Now, right off, this second George Bush came up with the badge of a Port Authority cop, George Howard, who died. He was from Hicksville. His mother gave Bush the son's badge. When Bush came back to the trade center a year later, he reached into his pocket and whipped out that badge and he had a tear in his eye. What makes it worse is that this George W. Bush acts like he's entitled to treat the remains of a dead man like a souvenir. Now he shows a commercial with dead bodies, or body parts, covered with an American flag being taken through the smoke and flames of the world trade center attack. It caused people who had lost family members in the attack to complain about using the dead or parts thereof being used for a politician's gain.

"Bush is afraid to let us see the dead being brought back from Iraq," one fire fighter said yesterday.

The ad is nothing more than another George W. Bush fraud. First, arriving at the trade center, he was led by a flunkey to a retired fire fighter, Bob Beckwith, who had come down three days after the attack to take a look. Bush's flacks had Beckwith stand on a destroyed fire engine and Bush came up next to him and Bush put an arm around him and, two heroes, Bush called out "we're tough" to the television cameras.

He had all he wanted out of the place. A picture.

You all saw Bush play dress-up and land on the aircraft carrier and stand there, the helmet under his arm just like an Ace from the top of a bloody sky. The aircraft carrier had to be turned around so the skyline of San Diego wouldn't be seen.

Now he has his world trade center commercial out there and a lot of decent people regard it as an insult.

Right away, Rudolph Giuliani came out to defend him to the death. He said the commercial was true and right to put on because it was "appropriate." He was a nobody as a mayor and in one day he became a hero. This sudden career, this door opening to a room of gold, all started for Rudolph Giuliani when his indestructible bunker in World Trade Center building blew up. He had personally selected it, high in the sky, and with tons of diesel fuel to give emergency power.

And Guiliani walks on. He walks from his bunker, up Barclay Street and went on television. Went on and announced his heroism and then came back every hour or so until he became a star, a great figure, a national hero, the mayor who saved New York.

Most of this comes from these dazed Pekingese of the Press. As this was being written on Friday night, the television announcers kept saying that Martha Stewart would go to a country club federal prison. The fools. Try any jail on any day. At five o'clock, you can't go home. Giuliani was a hero with these news people. He did not pick up a piece of steel or help carry one of the injured off.

He made the trade center his private cathedral. Police commanders were terrified of letting you in. There was only Rudy, who flew his stars, Opra and the like, down to see it. Now he says a Bush ad is "appropriate."

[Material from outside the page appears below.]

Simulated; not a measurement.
{"formula": "NbB", "space_group": "Cmcm", "property": "the elastic constants, and the bulk, shear and Young's moduli, in HSE06", "method": {"name": "small strains in HSE06, starting from the crystal as relaxed in HSE06", "program": "dft", "run_in": "HSE06", "as_run": ["The DFT code strained the relaxed crystal in HSE06. Its stresses are corrected for a coarse k-mesh by runs of r²SCAN. r²SCAN has next to no gap there, so that correction is rough."], "in_general": "The crystal is relaxed in HSE06, with D3 dispersion if its ground state is in HSE06+D3 or has layers, chains or molecules, and strained slightly along each independent direction, in its magnetic order. Each cell's atoms are relaxed on a coarse k-mesh, and r²SCAN's change of stress on a fine one corrects for that, except in magnetic, correlated or nearly gapless insulators. The moduli are Hill's means at 0 K. The DFT code relaxes the crystal and each strained cell's atoms, and gives the stresses. Our own scripts combine them and fit the constants."}, "caution": "Some of these results are doubtful; see the notes after them.", "values": {"bulk_modulus_in_HSE06_in_GPa": 286, "shear_modulus_in_HSE06_in_GPa": 223, "Young's_modulus_in_HSE06_in_GPa": 531}, "structure": {"cell": {"a": 3.279, "b": 8.701, "c": 3.158}, "sites": [["Nb", "4c", 0, 0.1453, 0.25], ["B", "4c", 0, 0.441, 0.25]], "relaxed_in": "HSE06", "starting_structure": "a measured one from the Crystallography Open Database"}, "notes_on_the_results": {"notes": ["The DFT code strained the relaxed crystal in HSE06. Its stresses are corrected for a coarse k-mesh by runs of r²SCAN. r²SCAN has next to no gap there, so that correction is rough.", "Elastic constants in GPa (atoms relaxed under strains of about 2%, x along a and y in the plane of a and b): C₁₁ = 529, C₁₂ = 146, C₁₃ = 174, C₂₂ = 574, C₂₃ = 127, C₃₃ = 579, C₄₄ = 211, C₅₅ = 269, C₆₆ = 231.", "A polycrystal, by Hill's mean: bulk modulus 286 GPa, shear modulus 223 GPa, Young's modulus 531 GPa, Poisson's ratio 0.19.", "With 768 k-points on the coarse mesh in place of 600, the bulk and shear moduli are 286 and 223 GPa, and single strains' stiffnesses move by up to 1%.", "Held at the hybrid's lattice and not its own, and with its atoms relaxed, r²SCAN gives a bulk modulus of 289 GPa and a shear modulus of 218 GPa."], "on_the_method": {"caveats": ["With 768 k-points on the coarse mesh in place of 600, the bulk and shear moduli are 286 and 223 GPa, and single strains' stiffnesses move by up to 1%."]}}, "run_times": {"this_calculation": ["r²SCAN relaxation in a fixed cell for the elastic constants, 7 runs (4 atoms, 11,132 k-points): from 21 s (4 steps) to 54 s (5 steps) on 16 vCPUs (AMD EPYC), summing to 4.7 min.", "HSE06 relaxation in a fixed cell for the elastic constants, 6 runs (4 atoms, 600 k-points): from 1.7 min (4 steps) to 2.7 min (5 steps) on 16 vCPUs, summing to 13 min.", "r²SCAN single point for the elastic constants, 12 runs (4 atoms): from 3 s (600 k-points) to 12 s (768 k-points) on 4 vCPUs, summing to 54 s.", "r²SCAN single point for the elastic constants, 6 runs (4 atoms, 11,132 k-points): 10 to 17 s each on 16 vCPUs, summing to 71 s.", "HSE06 single point for the elastic constants, 6 runs (4 atoms, 768 k-points): 38 to 93 s each on 16 vCPUs, summing to 6.7 min.", "Together these used 6.9 vCPU-hours."]}}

That's Giuliani's word. As the mayor, he had a detective driving one of his girl friends out of the Gracie Mansion driveway while another detective was arriving with another girl friend and was waved off to prevent a domestic riot.

All the while upstairs there were his wife. and children.

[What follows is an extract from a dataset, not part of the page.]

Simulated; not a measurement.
{"formula": "Rb3Na2HgF9", "space_group": "P-3m1", "property": "magnetocrystalline anisotropy and orbital moments", "method": {"name": "r²SCAN with spin–orbit coupling, by second variation with a local stand-in for r²SCAN's exchange–correlation kernel in the spins' response", "program": "dft", "known_error": "On 20 ferromagnetic metals in our tests, given their measured structures and orders, it had the measured easy direction for 15 and the anisotropy constant within a factor of two for 10, but another order can reverse its sign."}, "notes": ["These values belong to the calculated collinear order, which may well not be the real one, and another order would have others.", "The finest k-mesh has 1,152 points, with 142 empty bands and a smearing of 0.1 eV.", "An element's sites are numbered as they come in the structure.", "The remaining notes are on the crystal's structure and ground state.", "Without a U, r²SCAN can turn an insulating oxide or halide with moments into a metal.", "r²SCAN can give a metal moments that are too large, or that the real one lacks, and can choose the wrong order."], "caution": "The crystal's structure or ground state is in some doubt; see the notes after the results.", "structure": {"cell": {"a": 6.177, "c": 7.638}, "sites": [["Rb", "1a", 0, 0, 0], ["Rb", "2d", "1/3", "2/3", 0.2847], ["Na", "2d", "1/3", "2/3", 0.8381], ["Hg", "1b", 0, 0, 0.5], ["F", "3e", 0.5, 0, 0], ["F", "6i", 0.1596, 0.8404, 0.6591]], "relaxed_in": "r²SCAN", "starting_structure": "a calculated one from the Alexandria database"}, "values": {"anisotropy_constant_MJ_per_m3": null}, "ground_state": {"method": "r²SCAN", "program": "dft", "energy_above_hull_meV_per_atom": 22, "magnetic_order": "ferromagnetic"}, "notes_on_the_results": {"notes": ["None of the figures below is given as a value, since it is an oxide or a halide that comes out as a metal, which is often false and then spoils the anisotropy.", "Spin–orbit coupling is added to the collinear state by second variation. In r²SCAN the spin moments within atomic spheres are Hg 0.51, F1 0.09, F2 0.20 μB. The net spin moment gives μ₀M = 0.09 T.", "The easy axis comes out as c. Spins at right angles to it, along a, cost 0.060 meV per magnetic atom more, so K = 0.0381 MJ/m³, to within about 0.0270 from the k-points and their smearing.", "Orbital moments within atomic spheres, in second variation, with the spins along c and then along a, and positive where parallel to the atom's spin: Hg 0.198 and 0.197; F1 0.005 and 0.003; F2 −0.012 and −0.012 μB.", "The remaining notes are on the crystal's structure and ground state.", "The Hg ions lie on a symmetry axis and, by a rough count from the net moment, may have their d level partly filled. Uniform strains that split it led to no clearly lower state, but no run started from a Jahn–Teller distortion that alternates from ion to ion. So r²SCAN could have missed a gap that needs such a distortion, or an order of the orbitals or charges.", "The ground state's Fermi level lies about 0.2 eV below a gap of about 4.4 eV, with 2 holes between them for every 15 atoms."]}, "run_times": {"this_property": ["r²SCAN single point with force-theorem magnetic anisotropy, 2 runs (15 atoms, 144 k-points, spin-polarised): 31 s and 63 s (1,152-point k-mesh for the non-self-consistent bands) on 16 vCPUs.", "pymatgen, Ewald sums of magnetic dipoles: 1 s on 4 vCPUs (Intel Xeon).", "Together these used 25 vCPU-minutes."]}}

Giuliani then showed appropriate behavior by walking in a parade on Fifth Avenue with his girl friend and all the while his children could sit and watch him on television.

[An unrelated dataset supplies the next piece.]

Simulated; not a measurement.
{"formula": "BaAg2ZnF8", "space_group": "P-1", "property": "electric field gradients and quadrupole couplings", "method": {"name": "r²SCAN", "program": "dft", "known_error": "In our tests on 74 crystals, none a known magnet or with a U, 83 quadrupole couplings lay typically 10% from the measured ones, but small ones can be far off, and in four salts with nearly degenerate d orbitals Fe's Mössbauer splittings were mostly 1.6 to 3 times too large."}, "notes": ["The gradients are for atoms at rest. Vzz is the tensor's principal value of largest size. A coupling is the size of eQVzz/h, for the isotope's tabulated quadrupole moment Q (Stone, IAEA, INDC(NDS)-0833, 2021). A site's number counts its element's sites in the structure's order.", "The gradients are those of the magnetic state, whose order, uneven filling of the orbitals or slight distortion can give a site a gradient or an asymmetry that the structure's symmetry forbids. Where it makes a site's atoms differ, the largest is given. An NQR line leaves out the hyperfine field of that order, which would split it.", "The remaining notes are on the crystal's structure and ground state.", "r²SCAN can choose the wrong magnetic order, or give one to a crystal that really has none."], "caution": "Some of these results are doubtful; see the notes after them.", "values": {"sites": {"Ag": {"Vzz_1e21_V_per_m2": -9.81, "asymmetry": 0.42}, "Ba": {"Vzz_1e21_V_per_m2": 13.5, "asymmetry": 0.84, "isotope": "137Ba", "quadrupole_coupling_size_MHz": 77.3, "highest_NQR_line_MHz": 42.9}, "Zn": {"Vzz_1e21_V_per_m2": -3.09, "asymmetry": 0.99, "isotope": "67Zn", "quadrupole_coupling_size_MHz": 9.12, "highest_NQR_line_MHz": 2.42}, "F1": {"Vzz_1e21_V_per_m2": 11.8, "asymmetry": 0.4}, "F2": {"Vzz_1e21_V_per_m2": 9.46, "asymmetry": 0.61}, "F3": {"Vzz_1e21_V_per_m2": 12.9, "asymmetry": 0.54}, "F4": {"Vzz_1e21_V_per_m2": 10.3, "asymmetry": 0.22}}}, "structure": {"cell": {"a": 4.574, "b": 5.212, "c": 7.721, "alpha": 84.26, "beta": 91.31, "gamma": 87.13}, "sites": [["Ag", "2i", 0.4709, 0.4885, 0.2841], ["Ba", "1a", 0, 0, 0], ["Zn", "1b", 0, 0, 0.5], ["F", "2i", 0.1296, 0.7657, 0.3152], ["F", "2i", 0.1587, 0.7692, 0.7221], ["F", "2i", 0.3369, 0.2309, 0.4859], ["F", "2i", 0.4532, 0.2685, 0.9402]], "relaxed_in": "r²SCAN", "starting_structure": "a calculated one from the Alexandria database"}, "ground_state": {"method": "r²SCAN", "program": "dft", "energy_above_hull_meV_per_atom": 62, "magnetic_order": "antiferromagnetic"}, "notes_on_the_results": {"notes": ["Where the asymmetry is near 1, Vzz's sign and axis say little.", "The remaining notes are on the crystal's structure and ground state.", "Without a U, the gap in r²SCAN of a compound with moments on an open d shell can be several times too narrow."]}, "run_times": {"this_property": ["r²SCAN single point with electric field gradients (24 atoms, 112 k-points, spin-polarised): 42 s on 16 vCPUs (AMD EPYC)."]}}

How marvelous! It was appropriate to humiliate his children, and now it is appropriate to molest the dead.

Giuliani also had a flunkey, Bernard Kerik, rush on television and say, so earnestly, that the Bush commerical was appropriate. Kerik was a Giuliani campaign chauffeur who became police commissioner. How marvelous! At the world trade center, Kerik was in the back of his car dictating the last part of a book that was going to appear under his name. It had him writhing with delicious excitement. It was about his mother being a prostitute.

"That's what's going to make me all the money," he told a friend of mine.

That is only the start of the Bush campaign. He has plenty of money and unlimited personal cheapness.